The Group Chief Executive Officer (CEO) of the Nigerian National Petroleum Company (NNPC) Limited, Malam Mele Kyari, has said the importation of refined crude oil products to Nigeria will stop when Dangote Oil Refineries and Petrochemicals project comes on stream latest by the middle of next year.
Kyari, who spoke Tuesday at the 49th Session of the State House Briefing organised by the Presidential Communications Team, at the Presidential Villa, Abuja, lamented that every section of Nigerian society is complicit in the theft of millions of barrels, adding that make-shift pipelines and stolen fuel had even been found in churches and mosques.
Kyari, who said there would be an increased production of gasoline with the new technology, stated that the flow of supply would come by the middle of 2023.
“The combination of output from the Dangote refinery and state-owned refineries would eliminate any importation of petroleum products into this country.”
“Even if all our four refineries in three locations are operating at 90% of installed capacity, they will only be able to raise 18 million litres of Premium Motor Spirit (PMS). That means even if all of them are working today, you would still have a net deficit of PMS to import into this country.
He said NNPC owned 20 percent equity in the Dangote Refinery and has a first right of refusal to supply crude oil to the plant.
“But we saw this energy transition challenge coming. We knew that time will come where you would look for people to buy your crude and you will not find,” he said.
“And that means we have locked down ability to sell crude oil for 33,000 barrels minimum by right for the next 20 years and by right also we have access to 20 percent of the production from that plant.”
Kyari added that the Dangote refinery would begin producing by the middle of next year, adding that it can produce up to 50 million litres of PMS.
“The combination of that and our ability to bring back our refinery will eliminate any importation of petroleum products into this country next year. You would not see any importation into this country next year,” Kyari said.
“This is very practical. As a matter of fact, when we are done with our own refineries and the Dangote refinery, there remain other small initiatives that we are doing, small modular condensate refineries that we are building.
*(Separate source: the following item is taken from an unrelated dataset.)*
We ran HSE on phosphorus replacing selenium (site 2 of 3) in monoclinic Zn6S2Se3Te (No. 8) (sublattice concentration 1/9) and found that its theoretical widest gap in the density of states around E_F is 2.050 eV and its theoretical electronic gap between occupied and empty levels is 0.000 eV. When a 2D sheet of monoclinic ordered GaSe0.75S0.25 (No. 12) (2-layer-thick film) is calculated with LDA, the electron effective mass is 0.15 m₀. When zinc replacing copper (site 1 of 2) in tetragonal MnPtCu2 (No. 119) (sublattice concentration 1/16) is calculated with r²SCAN, the near-Fermi-level density of states (DOS, window half-width ≈ 0.4 eV) is 0.314 states/eV per atom, the spin polarization near the Fermi level is 2.86 %, the total magnetization of the cell is 0.161 μB and the max. atomic spin moment m_s is 4.055 μB. We ran HSE on a (101)-oriented surface of tetragonal Rh5Ni4 (No. 139) (9.9 Å slab) and found that its net spin moment is 1.13 μB/atom. We ran v2-sregTM on a neutral Al-on-Cr antisite in CrAl (Imma) (36-atom cell) (remark: doubtful) and found that its near-Fermi-level density of states (DOS, window half-width ≈ 0.4 eV) is 0.602 states/eV per atom, its spin polarization near the Fermi level is -5.00 %, its total magnetization of the cell is 1.096 μB and its max. atomic spin moment m_s is 1.504 μB. When a neutral sulfur vacancy defect (site 7 of 10) in trigonal Zr2Sn2PtS10 (No. 156) (simulation box of 45 atoms) is calculated with HSE06+D3(BJ), the theoretical widest gap in the density of states around E_F is 1.211 eV and the theoretical electronic gap between occupied and empty levels is 1.211 eV. When a (010)-oriented surface of monoclinic Cu2CdIn2Se5 (No. 8) (6.2 Å slab) is calculated with N12 (remark: doubtful: the gap is so narrow that the bands may be crossed or inverted), the theoretical direct band gap is 0.109 eV. When the (110) surface of CaV3O8 (C2/m) (9.3 Å film) is calculated with r²SCAN, the net spin moment is 0.08 μB/atom. When nitrogen replacing oxygen in rhombohedral La3SeO3 (No. 148) (16.7% N substitution) is calculated with r²SCAN, the a-axis lattice constant is 7.058 Å, the c lattice constant is 21.70 Å, the mean dopant–neighbour distance over the 4 closest atoms is 2.385 Å and the ΔV_atom/V_atom is 1.408 %. When tetragonal Zr6C2N (No. 136) is calculated with PET-OMAD-S (machine-learned potential), the elastic tensor component C44 is 94.72 GPa, the Poisson's ratio (Hill) is 0.292, the polycrystalline longitudinal elastic wave velocity v_l is 6.234 km s⁻¹, the polycrystalline transverse sound velocity is 3.380 km s⁻¹ and the elastic Debye temperature θ_D is 443.0 K. We ran GGA-PBEsol on tetragonal ordered TaPtAl0.5In0.5 (No. 115) and found that its electron effective mass is 0.19 m₀. When a neutral zirconium vacancy defect in hexagonal ScZrSi (No. 189) (supercell size: 27 atoms, reference: pure elements) is calculated with r²SCAN, the defect formation energy is 2.78 eV. We ran PBEsol+DMFT on titanium replacing zinc in chalcopyrite ZnSnP2 (No. 122) (sublattice concentration 1/8) and found that its largest persistent d-electron local moment in the paramagnet is 1.719 μB and its largest instantaneous d-shell magnetic moment is 2.097 μB. We ran LDA on a (100)-oriented surface of monoclinic Mg2HfO4 (No. 12) (5.3 Å slab) and found that its E_vac − E_VBM is 6.23 eV. When a neutral titanium vacancy defect in rhombohedral Ti2CSb (No. 166) (supercell size: 28 atoms, reference: pure elements) is calculated with r²SCAN+rVV10, the defect formation energy is 3.06 eV. We ran r²SCAN+D3(BJ) on a (010)-oriented surface of orthorhombic SrMg5In2 (No. 71) (4.3 Å slab) and found that its surface formation energy is 0.79 J/m^2. When a neutral Ca vacancy in CaZrF6 (Cmme) (32-atom cell) is calculated with GW (G0W0@r²SCAN), the theoretical widest gap in the density of states around E_F is 5.302 eV and the theoretical electronic gap between occupied and empty levels is 4.471 eV. We ran HSE on Nb2Rh2InSb (I-42d) and found that its theoretical direct band gap is 0.885 eV. When a neutral iridium vacancy defect (next to 8 Ir and 5 Si) in orthorhombic Ir3CoSi2 (No. 26) (simulation box of 24 atoms) is calculated with OFR2, the near-Fermi-level density of states (DOS, window half-width ≈ 0.4 eV) is 0.620 states/eV per atom, the spin polarization near the Fermi level is -14.11 %, the total magnetization of the cell is 4.566 μB and the max. atomic spin moment m_s is 1.231 μB. We ran HSE on a neutral Na vacancy in NaAu3HfTe4 (P-43m) (36-atom cell) and found that its theoretical widest gap in the density of states around E_F is 1.346 eV and its theoretical electronic gap between occupied and empty levels is 0.000 eV. We ran MACE-MPA-0 (machine-learned potential) on Ga2Al5P4Sb3 (R3m) and found that its heat of formation is -0.33 eV/atom. We ran HSE12s on tau-MnAl (No. 123) and found that its near-Fermi-level density of states (DOS, window half-width ≈ 0.4 eV) is 0.365 states/eV per atom, its spin polarization near the Fermi level is -50.64 % and its max. atomic spin moment m_s is 3.918 μB. Experiment gives MnAl (τ, P4/mmm) an ordered moment of 1.94 μB (for Mn). We ran GGA-PBEsol on trigonal LiLaAg2P2 (No. 164) and found that its lowest q = 0 optical phonon frequency ν_opt (minus sign if imaginary) is 79.82 cm⁻¹. We ran GGA-PBEsol on cadmium replacing manganese (3-fold site) in cubic Mn23C6 (No. 225) (sublattice concentration 1/23) (remark: doubtful) and found that its near-Fermi-level density of states (DOS, window half-width ≈ 0.4 eV) is 1.021 states/eV per atom, its spin polarization near the Fermi level is 3.78 %, its total magnetization of the cell is 8.907 μB and its max. atomic spin moment m_s is 2.095 μB.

If that happens and we are very optimistic it will happen, you would see that this country will now be a net exporter.
“As a matter of fact, it will be a hub for the export of petroleum products, not just to the West African sub-region. This will happen. The flow of supply will change by the middle of next year, it will change. You will not need the importation of petroleum products into this country by the middle of next year.”
The NNPC Chief said he was not accusing institutions, including government, but at virtually every level of Nigerian society, individuals were siphoning off a total of around 200,000 barrels per day (bpd) from what is typically Africa’s largest exporter.
“Some of the pipelines and some of the products that we found are actually in churches and in mosques,” Kyari said, adding this meant those complicit included “members of the communities, members of the religious leadership and also, most likely, government officials”.
It was not immediately clear if the government had found crude oil, in addition to fuel, in those places.
The impact on exports is a reduction of 700,000 bpd, Kyari said, because theft had forced at least 700 “lock-ins” of oil production.
“No-one produces oil so that the next person can take it,” he said. “The wise thing to do is to stop production.”
Kyari said some of the pipeline taps were so sophisticated that they ran for 3-4 kilometres and would have involved cranes, industrial equipment and at least 40 workers.
NNPC has engaged companies, including those owned by ex-militants to stem theft, and Kyari said the nation’s anti-graft agency was also following the cash and would prosecute those involved.
Kyari said Nigeria was building a “national reserve company” that would run the pipelines on a commercial basis and would be able to manage theft and other issues differently.
“In the meantime, there is very little else we can do except continue to manage (moving oil) on trucks,” he said.